I’m sure it won’t be.

I hope so. In the sense that I want to know I can be more versatile. But this is very theoretical, you never know if it can happen or not. It’s a big discussion on whether people can do different things. I remember when we were starting off “The Alps” after we finished “Dogtooth,” Yorgos would say we’ll do something completely different now. That’s why it’s so much less beautiful in the image, dirtier, darker. But in reality we still did the same thing – I don’t know if someone can escape what they have in their mind. No matter how much you might change the directing or the cinematography.

You might have the same style but the films are still very different from one another.

I admire directors whose works look like they always come from a different person. Each film they make may have the same obsessions or references but they make films where you can’t guess who made them, like Kubrick. He made “Full Metal Jacket,” “Barry Lyndon,” “Space Odyssey,” “Clockwork Orange,” “The Shining”… and he makes everything perfectly. As if he wants to tick off all the genres and do them all flawlessly. How do all of these things exist in the same head? So yeah, I hope the new film has changed it up a little.

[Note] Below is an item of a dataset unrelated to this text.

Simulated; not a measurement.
{"formula": "Zr2TiAs2", "space_group": "P4/mbm", "property": "electric field gradients and quadrupole couplings", "method": {"name": "r²SCAN", "program": "dft", "known_error": "In our tests on 74 crystals, 83 quadrupole couplings of various elements lay typically 10% from the measured ones, and within 25% four times in five, though small ones can be far off."}, "notes": ["The gradients are for atoms at rest. Vzz is the tensor's principal value of largest size. A coupling is the size of eQVzz/h, for the isotope's tabulated quadrupole moment Q (Stone, IAEA, INDC(NDS)-0833, 2021)."], "caution": "Some of these results are doubtful; see the notes after them.", "structure": {"cell": {"a": 7.013, "c": 3.731}, "sites": [["Zr", "4g", 0.1594, 0.6594, 0], ["Ti", "2b", 0, 0, 0.5], ["As", "4h", 0.3538, 0.8538, 0.5]], "relaxed_in": "r²SCAN", "starting_structure": "a calculated one from the Alexandria database"}, "values": {"sites": {"Zr": {"Vzz_1e21_V_per_m2": 3.7, "asymmetry": 0.7, "isotope": "91Zr", "quadrupole_coupling_size_MHz": 15.7, "highest_NQR_line_MHz": 4.38}, "Ti": {"Vzz_1e21_V_per_m2": -3.15, "asymmetry": 0.0, "isotope": "49Ti", "quadrupole_coupling_size_MHz": 18.8, "highest_NQR_line_MHz": 4.03}, "As": {"Vzz_1e21_V_per_m2": 4.47, "asymmetry": 0.53, "Vzz_axis": "at right angles to c (towards a neighbouring As)", "isotope": "75As", "quadrupole_coupling_size_MHz": 33.6, "highest_NQR_line_MHz": 17.6}}}, "ground_state": {"method": "r²SCAN", "program": "dft", "energy_above_hull_meV_per_atom": 109, "magnetic_order": "none"}, "notes_on_the_results": {"notes": ["By Löwdin's projections, As's p orbital along the axis of Vzz holds 1.20 electrons, and the two across it 1.31 each on average. These counts move charge from anions to cations, so they compare only between sites with like neighbours, and to about 0.03 electron. In our tests an imbalance of under 0.2 electron followed the gradient poorly.", "At Zr and Ti, a coarser mesh of k-points may change the gradient by up to a quarter, or by 0.04 × 10²¹ V/m² where it is small."]}, "run_times": {"this_property": ["r²SCAN single point with electric field gradients (10 atoms, 2,156 k-points): 27 s on 16 vCPUs (Intel Xeon).", "r²SCAN single point with electric field gradients (10 atoms, 1,000 k-points): 39 s on 4 vCPUs (Intel Xeon).", "r²SCAN single point (10 atoms, 450 k-points): 35 s on 4 vCPUs (Intel Xeon).", "Together these used 12 vCPU-minutes."]}}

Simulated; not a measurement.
{"formula": "Cr3N", "space_group": "C222_1", "property": "altermagnetism and spin splitting", "method": {"name": "r²SCAN", "program": "dft", "known_error": "Its classing of a given order agreed with a second analysis for all 137 antiferromagnets in our tests, so it is as sure as the calculated order and structure."}, "notes": ["The remaining notes are on the crystal's structure and ground state.", "r²SCAN can give a metal moments that are too large, or that the real one lacks, and can choose the wrong order.", "r²SCAN puts the magnetic metals Cr, Fe and Co too low in energy beside many of their compounds, so this crystal's energy above the hull may be too high."], "structure": {"cell": {"a": 4.778, "b": 8.434, "c": 4.562}, "sites": [["Cr", "4a", 0.1896, 0, 0], ["Cr", "8c", 0.1814, 0.3314, 0.0192], ["N", "4b", 0, 0.1612, 0.25]], "relaxed_in": "r²SCAN", "starting_structure": "a calculated one, made by putting other elements into a structure from the Materials Project or the Crystallography Open Database and relaxing it with the learned potential PET-OMat"}, "values": {"is_altermagnet": false, "largest_spin_moment_within_a_sphere_μB": 2.34, "best_other_order_less_best_altermagnet_meV_per_magnetic_atom": -156}, "ground_state": {"method": "r²SCAN", "program": "dft", "energy_above_hull_meV_per_atom": 162, "magnetic_order": "antiferromagnetic"}, "notes_on_the_results": {"notes": ["In the calculated order, spins are opposed in all of the Cr1–Cr2 pairs at 2.69 Å and in 2/3 of the Cr2–Cr2 pairs at 2.74 Å. An element's sites are numbered as they come in the structure. The real crystal's pattern can be another.", "It isn't an altermagnet, since a translation takes one spin's atoms to the other's, which makes the two spins' bands the same at every k-point. Of the orders that were searched, the best altermagnet lies 156 meV per Cr higher. That compares the best order of each sort on the structure and k-points of the search's rougher runs, and so leaves out what each gains by relaxing.", "The remaining notes are on the crystal's structure and ground state.", "The crystal's relaxation began in space group P6_322 with 8 atoms in the primitive cell, and didn't keep that symmetry."]}}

What’s the overall concept for your new film?

It has to do with vengeance. It’s based on the story of vengeance from the myth of Iphigenia. The story about how there was no wind for the Greek ships to sail to the Trojan War and Agamemnon had to sacrifice her even though she’s his daughter in order for the wind to return. This happened because he had killed Artemis’ sacred deer.

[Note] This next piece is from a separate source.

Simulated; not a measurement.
{"formula": "Rh3Sb", "space_group": "P6_3/mmc", "property": "orbital make-up of the electronic states", "method": {"name": "r²SCAN, with Löwdin's projections of the states", "program": "our DFT code", "known_error": "In our tests on 61 crystals, our DFT code and VASP agreed within 0.05 eV on a centre and 1 point on a share nine times in ten, but another choice of orbitals often changes a share by 10 to 60% of itself, and typically moves a centre by 0.1 eV, or by 0.3 for an early metal's d and 0.7 for a metal's p."}, "notes": ["Our DFT code projects the states on free atoms' orbitals, made orthogonal by Löwdin's method, and our own script averages over energy, so counts and shares are approximate.", "A shell's centre is the mean energy of the middle 80% of its filled states, over all its element's atoms, and its marks are the means around their 10% and 90% points. Its count includes its share of the bonds, so a formally empty shell has one too.", "Energies are from the Fermi level, and states are counted down to −12 eV, or −17 for Sb 5s and Sb 5p. A shell may have gaps between its marks, so its centre is a mean and needn't be a level. Weight in a distant band can pull a mark far out, and the centre too.", "Densities of states are of both spins, and are converged to about 5%, except beside narrow peaks and in dips. Those at the Fermi level are averaged over about 0.1 eV, so beside a steep edge they take in its tail.", "The rest of the states lies in shells that aren't named, such as most elements' outer s, or in no orbital, as between the atoms. Most metals' empty p shells aren't projected on, so their neighbours' counts and shares take in part of that weight.", "These states are calculated without spin–orbit coupling, which would split Sb 5p."], "caution": "The crystal's structure or ground state is in some doubt; see the notes after the results.", "structure": {"cell": {"a": 5.609, "c": 4.448}, "sites": [["Rh", "6h", 0.8364, 0.6728, 0.25], ["Sb", "2c", "1/3", "2/3", 0.25]], "relaxed_in": "r²SCAN", "starting_structure": "a calculated one from the Alexandria database"}, "values": {"filled_shells": {"Rh 4d": {"electrons_per_atom": 8.3, "centre_eV": -2.77, "lower_mark_eV": -5.3, "upper_mark_eV": -0.8}, "Sb 5s": {"electrons_per_atom": 1.5, "centre_eV": -10.74, "lower_mark_eV": -11.9, "upper_mark_eV": -3.8}, "Sb 5p": {"electrons_per_atom": 3.1, "centre_eV": -5.21, "lower_mark_eV": -6.8, "upper_mark_eV": -2.1}}, "states_at_the_fermi_level_per_eV_per_atom": 0.71, "mean_states_per_eV_per_atom_in_ranges_from_the_fermi_level": {"−1.5 to 0 eV": 1.28, "−0.3 to 0 eV": 0.74, "0 to 0.3 eV": 0.78, "0 to 1.5 eV": 0.69}, "shares_at_the_fermi_level_percent": {"Rh 4d": 89, "Sb 5p": 5, "Sb 5s": 1, "the rest": 5}, "states_at_the_fermi_level_per_eV_per_atom_of_its_element": {"Rh 4d": 0.84, "Sb 5s": 0.032, "Sb 5p": 0.15}}, "ground_state": {"method": "r²SCAN", "program": "our DFT code", "energy_above_hull_meV_per_atom": 61, "magnetic_order": "none"}, "notes_on_the_results": {"notes": ["Within 1.5 eV of the Fermi level the density of states, per eV and atom and averaged over about 0.1 eV, is highest (2.32) at −0.95 eV. It stays above half of that from −1.88 to −0.78 eV, which reaches beyond those 1.5 eV. Within 1.5 eV of the Fermi level it is lowest (0.39) at +0.80 eV.", "The remaining notes are on the crystal's structure and ground state.", "Another structure of this formula, one from the Materials Project in space group Pm-3m, lies 52 meV per atom below the crystal."]}, "run_times": {"this_property": ["Our DFT code, r²SCAN single point with density of states (8 atoms, 392 k-points, 2,940-point k-mesh for the density of states): 73 s on 4 vCPUs (Intel Xeon)."]}}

So that’s where the title comes from.

Yes. And Artemis is angry, so she tells him to kill his daughter, in order for the wind to come back. It’s about someone who has lost something and wants to get revenge from the person who took it from them by asking for the same thing in return. It describes the relationship between a young man and a doctor, where at one point the young man wants to get revenge from the doctor. I don’t want to give away too much. What I want to do is I want the audience not to know exactly if the bad guy is bad, or if the good guy is good. For them to like both characters. I want that to be clear in the film and people to empathize with both characters.

Do you have any new ideas you’ve been developing you want to share?

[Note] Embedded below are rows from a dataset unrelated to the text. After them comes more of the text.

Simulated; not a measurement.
{"formula": "ScCrCl6", "space_group": "C2", "property": "Bader charges", "method": {"name": "r²SCAN+U+rVV10 (U = 1 eV on Cr), with Bader's analysis of the density", "program": "our DFT code", "known_error": "In our tests on over 100 crystals, our DFT code's and VASP's mean charges of an element differed by 0.01 e in the median, and by about 0.3 e at most, in perchlorates, where our DFT code's match a calculation with all the electrons."}, "notes": ["A Bader charge is not an oxidation state: in a salt it's usually smaller, and in an alloy it also counts how the atoms share the space.", "Our own script averages the atoms' charges, and gives any maximum of the density on a bond between two like atoms of a non-metal or metalloid to those atoms.", "The remaining notes are on the crystal's structure and ground state.", "In our tests on five chlorides and bromides, the gap in r²SCAN with a U was up to 1.5 eV too narrow.", "r²SCAN+U+rVV10 can choose the wrong magnetic order, or give one to a crystal that really has none."], "caution": "The crystal's structure or ground state is in some doubt; see the notes after the results.", "values": {"mean_charges_e": {"Sc": 2.01, "Cr": 1.66, "Cl": -0.61}, "mean_basin_volumes_Å3": {"Sc": 9.5, "Cr": 9.1, "Cl": 28.8}}, "structure": {"cell": {"a": 6.162, "b": 10.659, "c": 6.172, "beta": 109.11}, "sites": [["Sc", "2a", 0, 0, 0], ["Cr", "2a", 0, 0.3329, 0], ["Cl", "4c", 0.2224, 0.1741, 0.2378], ["Cl", "4c", 0.2357, 0.3387, 0.7668], ["Cl", "4c", 0.2416, 0.486, 0.2353]], "relaxed_in": "r²SCAN+U+rVV10 (U = 1 eV on Cr)", "starting_structure": "a calculated one from the Open Quantum Materials Database"}, "ground_state": {"method": "r²SCAN+U+rVV10", "program": "our DFT code", "energy_above_hull_meV_per_atom": 9, "magnetic_order": "ferromagnetic", "kind_of_order_is_decided_in_this_method": false}, "notes_on_the_results": {"notes": ["The remaining notes are on the crystal's structure and ground state.", "The magnetic order is undecided, since the lowest states are too close to rank with confidence.", "The gap depends on the order: in r²SCAN+U+rVV10 and on the same k-points, another state, with opposed spins and no net moment, has a gap that is 0.18 eV wider."]}, "run_times": {"this_property": ["Our DFT code, r²SCAN+U+rVV10 single point with Bader charges (8 atoms, 6×6×6 k-mesh, spin-polarised): 16 s on 16 vCPUs (AMD EPYC)."]}}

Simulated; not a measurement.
{"formula": "Zr5Sn3Ge", "space_group": "P6_3/mcm", "property": "plasma frequency and Fermi velocity", "method": {"name": "r²SCAN", "program": "The DFT code and BoltzTraP2 26.3.1", "known_error": "In our tests on 28 metals, its plasma frequencies missed the measured ones by 13% in the median and were mostly too high, most of all in the magnets Fe and FeSn, at 1.7 and 2.6 times the measured."}, "notes": ["BoltzTraP2 interpolated the bands from 2093 irreducible k-points. The sums over the Fermi surface are at 300 K, without spin–orbit coupling. The plasma frequency is Drude's, unscreened. All electrons are taken to have one mean free path λ, which isn't calculated. Correlations that make electrons heavier are left out."], "values": {"plasma_frequency_eV": 2.85, "rms_fermi_velocity_1e5_m_per_s": 3.69, "resistivity_times_mean_free_path_1e-16_ohm_m2": 23.8, "lowest_plasma_frequency_eV": 2.24, "highest_plasma_frequency_eV": 3.78, "resistivity_times_mean_free_path_along_best_axis_1e-16_ohm_m2": 14.9, "resistivity_times_mean_free_path_along_worst_axis_1e-16_ohm_m2": 33.7}, "structure": {"cell": {"a": 8.701, "c": 5.898}, "sites": [["Zr", "4d", "1/3", "2/3", 0], ["Zr", "6g", 0.2622, 0, 0.25], ["Sn", "6g", 0.6063, 0, 0.25], ["Ge", "2b", 0, 0, 0]], "relaxed_in": "r²SCAN", "starting_structure": "a guess, made by putting other elements into another crystal's structure, and relaxing or resizing it with learned potentials"}, "ground_state": {"method": "r²SCAN", "program": "dft", "energy_above_hull_meV_per_atom": 0, "magnetic_order": "none"}, "notes_on_the_results": {"notes": ["The plasma frequency is 2.24 eV in the ab plane and 3.78 along c, with a root mean square of 2.85. On their own k-mesh, these sums have 0.49 states per eV and atom at the Fermi level.", "The resistivity times λ is 33.7 × 10⁻¹⁶ Ω m² in the ab plane and 14.9 along c, with a harmonic mean of 23.8."]}, "run_times": {"this_property": ["r²SCAN single point with band energies, 12 runs (18 atoms, 175 k-points): from 12 s (bands at 30 k-points) to 1.7 min (bands at 1,047 k-points) on 16 vCPUs (AMD EPYC), summing to 10 min.", "BoltzTraP2, band interpolation and Boltzmann transport, 6 runs (18 atoms, 9 bands): from 3 s (30 irreducible k-points) to 48 s (2,093 irreducible k-points) on 4 vCPUs (AMD EPYC), summing to 71 s.", "Together these used 2.7 vCPU-hours."]}}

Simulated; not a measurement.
{"formula": "SrEuGeSe4", "space_group": "Ama2", "property": "magnetic ground state among collinear orders", "method": {"name": "r²SCAN+rVV10", "program": "dft", "known_error": "On compounds whose moments are Eu's in our tests, it told rightly whether a magnet has a net moment or is an antiferromagnet in 40 of 65, gave a net moment to 25 of the 51 antiferromagnets, and gave moments to all 6 that have no magnetic order. Its competing phases and elements may have used any of our builds. Put on one zero, their energies agreed within 0.13 meV per atom in nine of ten, but about one magnetic run in fifty ended in another state."}, "notes": ["The moments are spins alone, and a site's is that within a sphere whose radius is about 0.4 of its atom's shortest bond.", "r²SCAN can make the volume of a compound of divalent Eu 5% too small.", "r²SCAN puts europium's filled 4f states too high, so the real gap may be much wider than r²SCAN's."], "caution": "Some of these results are doubtful; see the notes after them.", "structure": {"cell": {"a": 10.241, "b": 10.491, "c": 7.345}, "sites": [["Sr", "4a", 0, 0, 0], ["Eu", "4b", 0.25, 0.1967, 0.4468], ["Ge", "4b", 0.25, 0.2758, 0.9661], ["Se", "4b", 0.25, 0.0772, 0.8086], ["Se", "4b", 0.25, 0.4359, 0.7387], ["Se", "8c", 0.0595, 0.2823, 0.1486]], "relaxed_in": "r²SCAN+rVV10", "starting_structure": "a calculated one, made by putting other elements into a structure from the Materials Project or the Crystallography Open Database and relaxing it with the learned potential PET-OMat"}, "values": {"magnetic_order": "antiferromagnetic", "kind_of_order_is_decided_in_this_method": false, "net_moment_μB_per_formula_unit": 0.0, "site_moments_μB": {"Eu": [6.85, -6.85]}, "list_of_orders": [{"order": "the ground state's order (spins opposed in all of the bridged Eu–Eu pairs at 6.40 Å, all of the other Eu–Eu pairs at 6.40 Å and none of the Eu–Eu pairs at 6.58 Å)", "energy_meV_per_magnetic_atom": -0.7}, {"order": "spins opposed in 2/3 of the bridged Eu–Eu pairs at 6.40 Å, none of the other Eu–Eu pairs at 6.40 Å and half of the Eu–Eu pairs at 6.58 Å", "energy_meV_per_magnetic_atom": -0.5}, {"order": "spins opposed in 2/3 of the bridged Eu–Eu pairs at 6.40 Å, all of the other Eu–Eu pairs at 6.40 Å and half of the Eu–Eu pairs at 6.58 Å", "energy_meV_per_magnetic_atom": -0.5}, {"order": "parallel spins", "energy_meV_per_magnetic_atom": 0}]}, "ground_state": {"method": "r²SCAN+rVV10", "program": "dft", "energy_above_hull_meV_per_atom": 19}, "notes_on_the_results": {"notes": ["By their coarse meshes of k-points, the list's energies can be several meV off.", "The lowest orders that were compared lie within 1 meV per magnetic atom of each other, so in this method the crystal would order only below about 10 K, if at all, unless other pairs of spins couple more strongly.", "The magnetic order is undecided, since the lowest states are too close to rank with confidence. One of them has a net moment of 7.0 μB per formula unit, and the values are for another. Spins are opposed in all of the Eu–Eu pairs at 6.40 Å and in none at 6.58 Å. The spins form alternating (001) layers, 3.7 Å apart. The pairs that Se bridges at over 140° are Eu–Se–Eu at 6.40 Å (154 to 169°), all opposed. With its spins parallel, the net moment is 7.00 μB per formula unit, which counts the spin outside the spheres too.", "This is the lowest state found from nine collinear starts. The list's distances and energies, per Eu, are from rougher runs with fewer k-points, on the structure relaxed from parallel spins. With the full k-points, and relaxed only where that promised a gain, this state lies 0.6 meV per Eu below parallel spins. Relaxing this order promised next to no gain, so its structure is the one to which the parallel start relaxed. The list leaves out further states, from −0.3 up."]}}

I am too accustomed to having conversations with directors in order to find a common vision with them, instead of working by myself. We’re supposed to start planning the new film with Yorgos, we have a short synopsis. He is making a period film – “The Favorite” – and after that we’re starting to finance our new project. I also want to write a book with various texts from plays that have not been published.

Final question… What films did you watch in the past year that you really liked?

Uh oh. You’ve caught me completely off guard. I have to say I did not go to the movies much in 2016. I’ve seen very few new things. What did you like?

I really liked “Toni Erdmann.” I also liked Mia Hansen-Love’s “Things to Come.”

I’ll definitely look out for them. Do you like Dumont? “Humanité” is brilliant. Another slightly older film I really liked was “Stranger by the Lake.”